Quantum Diagonalization–Aided Design and Validation of Catalytic Pathways for Multi-Carbon Products in Carbon Dioxide Electroreduction

This work presents an integrated approach that combines in-situ experimental analysis with quantum-accelerated reaction-pathway calculations to resolve the mechanisms governing C–C coupling and C2+ formation in electrochemical CO2 reduction. By employing a hybrid framework that couples density functional theory (DFT) with quantum diagonalization (SQD), we achieved faster and more accurate mapping of intermediate energetics compared to classical methods. The electrocatalyst design strategy focuses on defect engineering in mixed two-dimensional chalcogenides, where controlled chalcogen ratios yield dominant defect types that enhance surface dipoles, increase d-orbital availability near the Fermi level, and strengthen CO2 and *CO adsorption. Each of these steps is essential for lowering the coupling barrier.
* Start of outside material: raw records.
compound; symmetry; system; functional; remark; ω_max(Γ) [1/cm]; experimental value
Hf3ZrO8; P-42m; -1.2% biaxial strain in the (001) plane; PET-MAD-S 1.6+D3(BJ) (machine-learned potential); without LO-TO splitting; 752; -
C; Fd-3m; -3% uniaxial strain along [001], other dimensions held; LDA; without LO-TO splitting; 1377; unstrained C (diamond, Fd-3m): highest zone-centre phonon 1332 cm⁻¹ (single crystal, Raman)
C2MoSi; P3m1, No. 156; -; PET-MAD-S 1.6 (machine-learned potential); without LO-TO splitting; 763; -
FeKO6Zr2; P4/mmm, No. 123; -; CHGNet 0.3.0 (machine-learned potential); without LO-TO splitting; 785; -
V2MoRu; Fm-3m; at 4.5 GPa; MACE-MPA-0 (machine-learned potential); without LO-TO splitting; 261; -
Al2NP; P3m1, No. 156; +6.75% [0001]/[1-100] shear strain; r2SCAN; without LO-TO splitting; 665; -
As3GaIn2; I-4m2, No. 119; at the lattice parameters of In2GaSb3; PET-OMat-S (machine-learned potential); without LO-TO splitting; 177; -
trigonal BaSi2; P-3m1; -1.5% biaxial strain in the (0001) plane; PBE; without LO-TO splitting; 415; BaSi2 (orthorhombic, Pnma): highest zone-centre phonon 486 cm⁻¹ (film, Raman microscopy)
PbSb2O6; P-31m; at 1.5 GPa; PBE; without LO-TO splitting; 628; -
cuprite (Cu2O); -; -; vdW-DF-C09; without LO-TO splitting; 657; highest zone-centre phonon 605 cm⁻¹ (cuprite, single crystal, infrared reflectance with Kramers-Kronig transformation)
Br2Cr; C2/m, No. 12; external pressure of 1.5 GPa; LDA; "not the ground state; doubtful: it relaxed to a cell whose proportions differ from the given one's by over 8%; without LO-TO splitting"; 248; -
As2In3P; Pmm2, No. 25; under biaxial strain of +1% in the (001) plane; MACE-MPA-0 (machine-learned potential); without LO-TO splitting; 309; -
AlAuSe2; -; free-standing 2D crystal; MACE-MPA-0 (machine-learned potential); "doubtful: it relaxed to a cell whose proportions differ from the given one's by over 8%; without LO-TO splitting"; 353; -
wurtzite SiGe; P63mc; -2.4% uniaxial strain along [0001]; PBE; without LO-TO splitting; 412; Si0.5Ge0.5 (diamond-type random alloy, Fd-3m): highest zone-centre phonon 490 cm⁻¹ (film, 300 K, Raman scattering)
CdGe2O6Zn; R3, No. 146; -; MACE-MPA-0 (machine-learned potential); without LO-TO splitting; 648; -
AlTi; P4/nmm, No. 129; -1% strain applied along the [100] axis; MEAM (force field); without LO-TO splitting; 359; -
Al6AsN5; P3m1, No. 156; -; SevenNet-0 (machine-learned potential); "doubtful: it relaxed to a cell whose proportions differ from the given one's by over 8%; without LO-TO splitting"; 746; -
As2In5P2Sb; R3m, No. 160; -; GFN1-xTB (tight binding); without LO-TO splitting; 336; -
AlN3Sc2; Immm, No. 71; +6.75% [001]/[100] shear strain; PET-OMAD-S (machine-learned potential); without LO-TO splitting; 678; -
ordered Mo0.5W0.5Te2; -; free-standing 2D crystal, ε_biax = -1.5% in plane; PET-MAD-S 1.6 (machine-learned potential); without LO-TO splitting; 272; -
CGe4Si4Sn; R3m, No. 160; -; PET-OMAD-S (machine-learned potential); without LO-TO splitting; 728; -
KLiTe; P4/nmm; -2% biaxial strain in the (001) plane; PBE; without LO-TO splitting; 334; -
In4GaPSb4; Cm; -; MACE-MPA-0 (machine-learned potential); without LO-TO splitting; 309; -
NiPtSi; F-43m, No. 216; external pressure of 10 GPa; PBEsol; without LO-TO splitting; 307; -
GaO4V; Cmmm, No. 65; -; PET-MAD-S 1.6 (machine-learned potential); without LO-TO splitting; 808; -
alpha-quartz O2Si; P3121, No. 152; external pressure of 5 GPa; non-SCC DFTB (tight binding); without LO-TO splitting; 1153; O2Si (P3221) at ambient pressure: highest zone-centre phonon 1157 cm⁻¹ (1.5 K, infrared reflectivity fit)
cubic perovskite O3SrTi; -; -; PBEsol; without LO-TO splitting; 535; highest zone-centre phonon 546 cm⁻¹ (cubic perovskite, earlier experimental reports)
Sn2SeTe; P4/mmm; on the lattice of Ge2SeTe; r2SCAN; without LO-TO splitting; 158; -
Al2BaO6Ti; P4/mmm, No. 123; -; MACE-MPA-0 (machine-learned potential); without LO-TO splitting; 895; -
Ga3AlPSb3; Cm; -; PET-MAD-S 1.6 (machine-learned potential); without LO-TO splitting; 403; -
ordered Hg0.5Zn0.5S; P3m1, No. 156; -; MACE-MPA-0+D3(BJ) (machine-learned potential); without LO-TO splitting; 325; -
cubic Ag2O; Pn-3m, No. 224; -; PBEsol; without LO-TO splitting; 566; highest zone-centre phonon 540 cm⁻¹ (powder, 300 K, far-infrared absorption)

- cubic SrAg3O4 (Pm-3n, No. 223): r²SCAN electric field gradient V_zz at Ag 10.8 ×10²¹ V/m², EFG asymmetry parameter η at the Ag site 0.00, electric field gradient V_zz at Sr 0.00 ×10²¹ V/m², electric field gradient V_zz at O -12.9 ×10²¹ V/m², EFG asymmetry parameter η at the O site 0.00, abs(C_Q) for O 8.01 MHz
- 8H-Ba2CrTaO6: r2SCAN+U shifted to the HSE06 gap refractive index n (λ → ∞) 2.12, high-frequency relative permittivity 4.48, refractive index at 589 nm 2.17, birefringence Δn at long wavelengths 0.025, birefringence value (Δn) at λ = 589 nm 0.032, constringence 29
- monoclinic Zr3Pd4P4 (Pm, No. 6): r²SCAN volume-normalized absorption cross section of a small nanosphere in water (400–700 nm) 12 μm²/μm³, volume-normalized absorption cross section of a small nanosphere in water (700–1350 nm) 3.7 μm²/μm³
- Fr2NaLuBr6 (Fm-3m): r2SCAN with spin–orbit coupling VB spin splitting 0.00 meV, k-linear spin-splitting coefficient of the valence band 0.00 eV Å, SOC-induced conduction-band spin splitting 0.00 meV, CB spin-splitting coefficient α 0.00 eV Å
- monoclinic Rb2SmTmS4 (P2/m, No. 10): r2SCAN+rVV10 electron effective mass for density of states calculations 1.1 mₑ, effective DOS N_c (T = 300 K) 2.9e+19 per cm³, spacing of the two lowest CBs 0.01 eV, effective mass of holes 0.88 mₑ, hole DOS mass m_dh 1.7 mₑ, effective density of states at the valence band edge at 300 K 5.6e+19 per cm³
- monoclinic Ag2ThBr8 (C2/m, No. 12): r2SCAN+rVV10 hole DOS mass m_dh 3.7 mₑ, effective density of states at the valence band edge at 300 K 1.8e+20 per cm³, energy offset between the first and second valence bands 0.00 eV
- MgIr4ZnGa2 (P4/mmm): r²SCAN (remark: metallic, and in good metals electrons carry most of the heat) Pugh's ratio B/G 2.04, longitudinal sound velocity 4.98 km s⁻¹, shear-wave speed c_s 2.71 km s⁻¹, mean sound velocity v_m 3.03 km s⁻¹, T_D 375 K, κ_min 1.0 W/m·K
- cubic YSn3: r²SCAN imaginary part of the interband dielectric function at 3 eV 13, imaginary part of the interband dielectric function at 5 eV 7.3
- rhombohedral Na3Tl3VBr8 (R-3m, No. 166): r2SCAN+U+rVV10 electron effective mass 0.60 mₑ
- orthorhombic Cs4As3 (Cmcm, No. 63): r2SCAN+rVV10 shortest As–As distance 2.41 Å, Cs–As nearest-neighbor distance 3.68 Å
- hexagonal PdPtGe (P-62m, No. 189): r²SCAN bandgap calculated with spin–orbit coupling (SOC) 0.00 eV
- monoclinic Y5CuW8O32 (C2, No. 5): r²SCAN Y 4d PDOS per atom integrated over occupied states 1.1, normalized first moment of the occupied Y 4d projected density of states about the VBM -5.56 eV, Cu 3d PDOS per atom integrated over occupied states 9.7, normalized first moment of the occupied Cu 3d projected density of states about the VBM -0.53 eV, W 5d PDOS per atom integrated over occupied states 3.1, normalized first moment of the occupied W 5d projected density of states about the VBM -6.57 eV
- monoclinic C7H14BiNO2S2 (P2_1, No. 4): r2SCAN+rVV10 H–C nearest-neighbor distance 1.09 Å, C–O nearest-neighbor distance 1.23 Å, N–C nearest-neighbor distance 1.47 Å, C–S nearest-neighbor distance 1.83 Å, Bi–O nearest-neighbor distance 2.32 Å
- orthorhombic KPuIrO6 (Imma, No. 74): r2SCAN+U plasma frequency 1.51 eV, √⟨v_F²⟩ 2.77 ×10⁵ m/s, interconnect figure of merit ρλ 67.0 ×10⁻¹⁶ Ω m², lowest free-carrier plasma energy 0.89 eV, maximum plasma energy ħω_p 2.28 eV, ρλ product along the best axis 34.3 ×10⁻¹⁶ Ω m²
- monoclinic Na2Mn(NH2)4 (P2_1/c, No. 14): r²SCAN Pugh's ratio B/G 1.69, longitudinal sound velocity 4.30 km s⁻¹, shear-wave speed c_s 2.47 km s⁻¹, mean sound velocity v_m 2.74 km s⁻¹, T_D 388 K, κ_min 1.2 W/m·K
- monoclinic NaMgPSO3·9H2O (P2_1, No. 4): r2SCAN+rVV10 abs(C_Q) for Mg 1.21 MHz, highest Mg NQR frequency 0.331 MHz, electric field gradient V_zz at P 1.47 ×10²¹ V/m², EFG asymmetry parameter η at the P site 0.39, electric field gradient V_zz at S 15.4 ×10²¹ V/m², EFG asymmetry parameter η at the S site 0.00
- orthorhombic BaAu (Cmcm, No. 63): r²SCAN volume-normalized absorption cross section of a small nanosphere in water (400–700 nm) 33 μm²/μm³, volume-normalized absorption cross section of a small nanosphere in water (700–1350 nm) 10 μm²/μm³
- monoclinic CsZnF4 (C2/c, No. 15): r²SCAN separation of the two highest valence bands in the VBM spin channel 0.00 eV
- orthorhombic SrPtBi (Pnma, No. 62): r2SCAN+rVV10 atomic volume 26 Å³ per atom
- cubic WNi4Ru (F-43m, No. 216): r²SCAN mean Bader effective charge Q_B of W 0.91 e, mean Bader effective charge Q_B of Ni -0.17 e, mean Bader effective charge Q_B of Ru -0.22 e
- BaY4In5 (P4/mmm): r²SCAN Ba 5p PDOS per atom integrated over occupied states 5.9, normalized first moment of the occupied Ba 5p projected density of states about E_F -14.20 eV, Y 4d PDOS per atom integrated over occupied states 2.1, normalized first moment of the occupied Y 4d projected density of states about E_F -2.01 eV, In 5s PDOS per atom integrated over occupied states 1.3, normalized first moment of the occupied In 5s projected density of states about E_F -5.67 eV
- rhombohedral Ta3VSe8 (R-3m, No. 166): r2SCAN+rVV10 mean Bader effective charge Q_B of Ta 1.79 e, mean Bader effective charge Q_B of V 1.32 e, mean Bader effective charge Q_B of Se -0.84 e
- monoclinic Ca4Cu2Ag5 (P2/m, No. 10): r²SCAN elastic constant C44 25.4 GPa, elastic constant C55 16.1 GPa, elastic constant C66 25.0 GPa, elastic constant C15 -8.1 GPa, elastic constant C25 -1.1 GPa, elastic constant C35 -0.4 GPa
- C16H18Cs2N4O12V2 (P-1): r2SCAN+rVV10 modulus of rigidity 8.2 GPa, Young's modulus 21.5 GPa, Poisson's coefficient ν 0.31, density 2.34 g/cm3, incompressibility K 15.6 GPa, universal anisotropy index A^U 6.8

Guided by these quantum calculations, synthesized chalcogenides are probed via in-situ techniques such as Raman and SFG, supported by ex-situ XPS and high-resolution electron microscopy to quantify defect populations and adsorption behavior. Electrochemical CO2 reduction benchmarking is performed in RDE and flow-cell configurations to quantify reaction yield, HER suppression, and overall performance. This combined quantum calculation-experimental framework establishes a predictive methodology for rationally steering CO2RR toward multi-carbon products through defect-ratio engineering.